Hello!

I have the following problem:

Let $\displaystyle g:\mathbb{R}\rightarrow\mathbb{R}$ be a differentiable function with increasing derivative. And let $\displaystyle (X,M,\mu)$ be a finite measure space such that $\displaystyle \mu(X)=1$.

Prove: $\displaystyle f$ bounded and measurable then the following holds

$\displaystyle g(\int_Xfd\mu)\le \int_X g(f)d\mu<\infty$

The hint is to use the fact that $\displaystyle g$ lies above any of its tangent lines.

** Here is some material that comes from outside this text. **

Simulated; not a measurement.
{"formula": "C6H6CuN5", "space_group": "Pmmn", "property": "surface energy and band edges", "of": {"face": "(0 0 1)", "termination": "N, with 2 C at 0.65 Å, 2 N (out of N2H2) at 1.17 Å, 2 H (out of N2H2) at 2.17 Å, Cu at 2.34 Å, C2H4 at 3.05 Å and 2 N at 3.58 Å beneath it as cut"}, "method": {"name": "r²SCAN+rVV10 on a slab, with HSE06 for the band edges that are marked so", "program": "dft", "known_error": "In our tests on ten faces, ionisation energies were on average 0.4 eV off in HSE06 and 0.8 in r²SCAN, and up to 1.1 and 1.7 too low (MgO), and seven faces' affinities 0.3 and 0.4 eV off on average, and up to 0.9 and 1.2; the surface energy is untested."}, "notes": ["The band edges are the crystal's own, and leave out the face's states in the gap.", "Layers, chains or molecules can stay where the learned potential left them, with forces under the limit, so the outer atoms' moves are unsure.", "The cut isn't flat, but goes round some atoms.", "The cut breaks no bond between nearest neighbours.", "The slab is bare and stoichiometric. A learned potential (PET-OMat) chose its cut and starting positions, from which r²SCAN+rVV10 relaxed it, with its middle held. A reconstruction may have been missed.", "The remaining notes are on the crystal's structure and ground state.", "The gap in r²SCAN+rVV10 is typically 20 to 30% too narrow, by our tests."], "structure": {"origin_choice": 2, "cell": {"a": 7.444, "b": 10.168, "c": 5.455}, "sites": [["Cu", "2a", 0.25, 0.25, 0.1265], ["C", "4e", 0.25, 0.0363, 0.526], ["C", "4e", 0.25, 0.5452, 0.7416], ["C", "4f", 0.5994, 0.25, 0.8174], ["N", "2b", 0.25, 0.75, 0.3016], ["N", "4e", 0.25, 0.1029, 0.3545], ["N", "4f", 0.041, 0.25, 0.913], ["H", "4e", 0.25, 0.0177, 0.9043], ["H", "8g", 0.1303, 0.6073, 0.7431]], "relaxed_in": "r²SCAN+rVV10", "starting_structure": "a measured one from the Crystallography Open Database", "slab": {"atoms": 108, "thickness_A": 16.4, "surface_cell": {"a": 7.44, "b": 10.17, "gamma": 90.0}}}, "values": {"surface_energy_J_per_m2": 0.2, "ionisation_energy_eV": 5.87, "electron_affinity_eV": 2.4, "ionisation_energy_hse06_eV": 6.85, "electron_affinity_hse06_eV": 2.03, "gap_at_face_eV": 2.84, "filled_surface_states_above_valence_top_eV": 0.62, "tensile_surface_stress_averaged_over_directions_N_per_m": 0.0, "outer_atoms_move_out_from_slab_middle_A": {"N": 0.0}}, "ground_state": {"method": "r²SCAN+rVV10", "program": "dft", "energy_above_hull_meV_per_atom": 281, "magnetic_order": "none"}, "notes_on_the_results": {"notes": ["The remaining notes are on the crystal's structure and ground state.", "Its volume ends 6% smaller than in the measured structure from which it began. The calculation leaves out thermal and zero-point expansion."]}, "run_times": {"this_property": ["The learned potential PET-OMat, first guess at the structure, which DFT may not use (36 atoms): 13 s on 4 vCPUs (AMD EPYC).", "The learned potential PET-OMat, screening and relaxations of candidate slabs, 4 runs: from 2.1 min (at most 128 atoms, 1 face) to 9.8 min (at most 128 atoms, 9 faces) on 16 vCPUs (Intel Xeon), summing to 26 min.", "r²SCAN+rVV10 relaxation in a fixed cell, 7 runs (cell with vacuum): from 17 s (72 atoms, 9 k-points, 7 steps) to 2.5 min (108 atoms, 6 k-points, 24 steps) on 16 vCPUs (AMD EPYC), summing to 8.1 min.", "r²SCAN+rVV10 single point, 10 runs (cell with vacuum): from 11 s (72 atoms, 6 k-points) to 55 s (180 atoms, 6 k-points) on 16 vCPUs, summing to 3.4 min.", "r²SCAN+rVV10 single point, 3 runs (36 atoms): from 22 s (36 k-points) to 26 s (30 k-points) on 4 vCPUs (Intel Xeon), summing to 72 s.", "r²SCAN+rVV10 single point with band energies, 3 runs (cell with vacuum): from 31 s (108 atoms, 12 k-points, bands at 22 k-points) to 94 s (180 atoms, 6 k-points, bands at 14 k-points) on 16 vCPUs (AMD EPYC), summing to 2.7 min.", "r²SCAN+rVV10 single point with band energies, 2 runs (36 atoms, bands at 1 k-point): 18 s (16 k-points) and 19 s (18 k-points) on 4 vCPUs (Intel Xeon).", "HSE06 single point, 4 runs: from 10 s (36 atoms, 18 k-points) to 86 s (108 atoms, 4 k-points, cell with vacuum) on 16 vCPUs (AMD EPYC), summing to 3.2 min.", "Together these used 12 vCPU-hours.", "These runs were for 4 cuts of its faces together."]}}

3.60; Rh 2.59 -4.55 0.65; N 0.31 -1.34 5.10; Rh 2.59 4.58 0.57; N -4.70 0.08 2.47; Rh -5.30 0.08 0.59; N 2.02 4.38 2.46; N -3.86 2.90 2.47; N 1.12 1.53 5.09; N -1.76 0.79 5.08; Rh 4.00 -0.81 -3.78; Rh 1.32 3.86 -3.78; Rh -1.36 3.86 -3.77; Rh 2.66 -3.13 -3.76; Ta 3.63 -2.31 3.58; Rh -4.05 -0.81 -3.77; Rh -2.71 -3.13 -3.78; Ta -2.15 -3.73 3.61; Ta 4.44 0.54 3.61; Ta -4.23 -1.61 3.59; Rh 5.34 -1.55 -1.57; Rh 4.00 -3.89 -1.59; Rh -0.01 -0.03 -5.97; Ta -2.57 4.13 3.57; Ta 0.31 4.86 3.57; N 3.20 -0.64 5.08; N -2.58 -2.06 5.07; N -0.94 3.67 5.06; N 5.29 -2.78 2.34; Rh -5.40 3.10 -1.62; Rh 1.33 2.29 -5.98; Rh -1.36 2.30 -5.98; Rh -2.71 -0.04 -5.97; Rh 2.68 -0.04 -5.99; Rh -1.36 -2.37 -5.97; Rh 1.33 -2.37 -5.97; N 2.39 -3.49 5.07; Ta 1.54 -0.15 6.48; Ta -1.34 -0.86 6.49; Rh -4.05 3.85 -3.79; Rh -5.39 1.53 -3.81; Ta -0.52 2.00 6.48; N -4.65 0.07 5.09; N 1.95 4.39 5.08; N -3.81 2.95 5.09; Rh -6.73 2.31 0.53; Ta 0.73 -3.01 6.49; Rh -5.49 4.68 0.56; Rh 5.35 -3.13 -3.77; Ta -5.47 3.41 3.62; Ta 2.37 2.72 6.48; Ta -3.41 1.28 6.48; N -6.72 2.23 2.50; Rh 4.02 2.29 -6.01; Rh 4.02 -2.37 -5.98; Rh -4.05 2.30 -6.00; Rh -0.02 -4.70 -5.99; Ta 3.62 -2.30 6.49; Ta -2.17 -3.72 6.49; N 5.27 -2.79 5.06; Rh 6.67 -3.87 -1.58; Ta -4.24 -1.59 6.48; N 0.30 -1.33 7.90; Rh 5.35 -0.04 -5.98; Rh 2.67 -4.69 -5.99; N 1.12 1.54 7.88; Ta 0.31 4.87 6.48; Ta -2.58 4.15 6.48; N -1.76 0.80 7.90; Rh -1.37 0.72 -8.15; Rh 1.32 0.75 -8.16; Rh 0.00 -1.59 -8.15; N 3.20 -0.63 7.89; N -2.58 -2.05 7.90; Rh -6.73 3.85 -3.81; N -6.72 2.23 5.10; Rh -2.69 -1.62 -8.14; Rh -0.03 3.06 -8.18; Rh 2.68 -1.58 -8.17; N -0.94 3.68 7.91; N 2.38 -3.48 7.91; Ta -6.31 0.56 6.48; Rh -2.72 3.04 -8.17; Rh -4.06 0.69 -8.16; Rh 4.00 0.71 -8.19; Rh 2.67 3.07 -8.20; N -4.66 0.08 7.88; Rh -1.32 -3.93 -8.16; Ta -5.47 3.43 6.49; Rh 1.36 -3.91 -8.18; N -3.82 2.96 7.88; Rh 6.70 -2.37 -5.97; Rh 5.36 -4.69 -5.99; N -5.88 5.10 5.10; Ta 1.52 -0.12 9.37; Ta -1.35 -0.85 9.41; Ta -0.54 2.02 9.38; Ta 0.73 -2.99 9.38; N 5.27 -2.78 7.91; Rh 4.02 -3.93 -8.16; Rh 5.37 -1.63 -8.18; Ta -3.41 1.27 9.37; Rh -5.37 3.05 -8.19; Ta 3.61 -2.29 9.40; Rh -1.35 -0.85 -10.28; Ta -4.24 -1.58 9.38; Rh 1.34 -0.75 -10.33; Rh -0.10 1.52 -10.33; N -6.72 2.24 7.87; Ta -2.58 4.16 9.40; Ta 0.30 4.89 9.40; N 1.15 1.59 10.50; N 0.34 -1.30 10.60; N -1.81 0.84 10.60; Rh 0.08 -3.11 -10.33; Rh -2.79 1.43 -10.33; Rh 2.65 1.55 -10.38; N 3.16 -0.57 10.50; Rh 8.04 -4.70 -5.99; N -5.88 5.12 7.88; N -2.58 -2.09 10.60; Rh 2.75 -3.07 -10.34; Rh 4.06 -0.85 -10.45; N -0.93 3.66 10.60; Rh 6.73 -3.95 -8.16; Ta -6.32 0.57 9.36; Ta -5.46 3.44 9.36; N -4.71 0.09 10.50; N -3.85 2.92 10.50; Rh 5.33 1.42 -10.38; Rh 1.32 -5.48 -10.45; Rh 5.43 -3.29 -10.34; N -5.47 -2.74 10.60; Rh 3.90 -5.50 -10.34; Rh 6.72 -0.96 -10.33; N -3.03 5.84 10.60; N -8.79 4.40 7.88; N -6.72 2.25 10.47; Ta -8.38 2.75 9.36; N -5.86 5.08 10.50; Ta -7.53 5.61 9.37; Rh 8.15 -3.23 -10.33; Rh 6.70 -5.53 -10.45; N -8.74 4.41 10.50; Rh 9.47 -5.51 -10.38"}, "run_times": ["relaxations with the learned potential PET-MAD, which propose the guest's sites, 3 runs (108 to 187 atoms): 82 to 872 s each on 16 vCPUs (AMD EPYC).", "r²SCAN relaxation, 4 runs (108 to 109 atoms): 135 to 411 s each on 8 vCPUs (AMD EPYC, Intel Xeon).", "r²SCAN single point, with a search for lower electronic states, in the DFT code, 9 runs (108 to 188 atoms): 35 to 323 s each on one H200.", "PBEsol stresses of the perfect crystal, for its lattice, in the DFT code (1 atoms): 6 s on 16 vCPUs (AMD EPYC).", "PBEsol single point, with a search for lower electronic states, in the DFT code, 6 runs (108 to 188 atoms): 30 to 89 s each on one H200.", "PBEsol single point, with a search for lower electronic states, in the DFT code (108 atoms): 25 s on one H100.", "RPBE stresses of the perfect crystal, for its lattice, in the DFT code (1 atoms): 5 s on 16 vCPUs (AMD EPYC).", "RPBE single point, with a search for lower electronic states, in the DFT code, 7 runs (108 to 188 atoms): 24 to 98 s each on one H200.", "r²SCAN relaxation, 13 runs (187 to 188 atoms): 383 to 1,287 s each on 16 vCPUs (AMD EPYC, Intel Xeon).", "r²SCAN single point, with a search for lower electronic states, in the DFT code, 7 runs (187 atoms): 2,029 to 3,490 s each on 16 vCPUs (AMD EPYC).", "r²SCAN relaxation, 9 runs (187 to 188 atoms): 17 to 30 s each on one H200.", "r²SCAN single point, with a search for lower electronic states, in the DFT code, 2 runs (187 to 188 atoms): 2,734 to 6,302 s each on 32 vCPUs (AMD EPYC, Intel Xeon).", "PBEsol single point, with a search for lower electronic states, in the DFT code, 2 runs (187 to 188 atoms): 1,330 to 1,352 s each on 32 vCPUs (Intel Xeon).", "RPBE single point, with a search for lower electronic states, in the DFT code, 2 runs (187 to 188 atoms): 1,711 to 2,158 s each on 32 vCPUs (AMD EPYC 9755, Intel Xeon)."]}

------------------------------------------------------------------

Since $\displaystyle g'$ is increasing it is easy to prove that $\displaystyle g\ge g(y_0)+g'(y_0)(y-y_0)$. I tried to use it in the following way - but without result:

$\displaystyle \int_Xg(f(x))d\mu(x)\ge\int_X(g(f(x_0))+g'(f(x_0)) (f(x)-f(x_0)))d\mu(x)=g(f(x_0))+g'(f(x_0))\int_X(f(x)-f(x_0))d\mu(x)=g(f(x_0))-g'(f(x_0))f(x_0)+g'(f(x_0))\int_Xfd\mu$

What am I missing?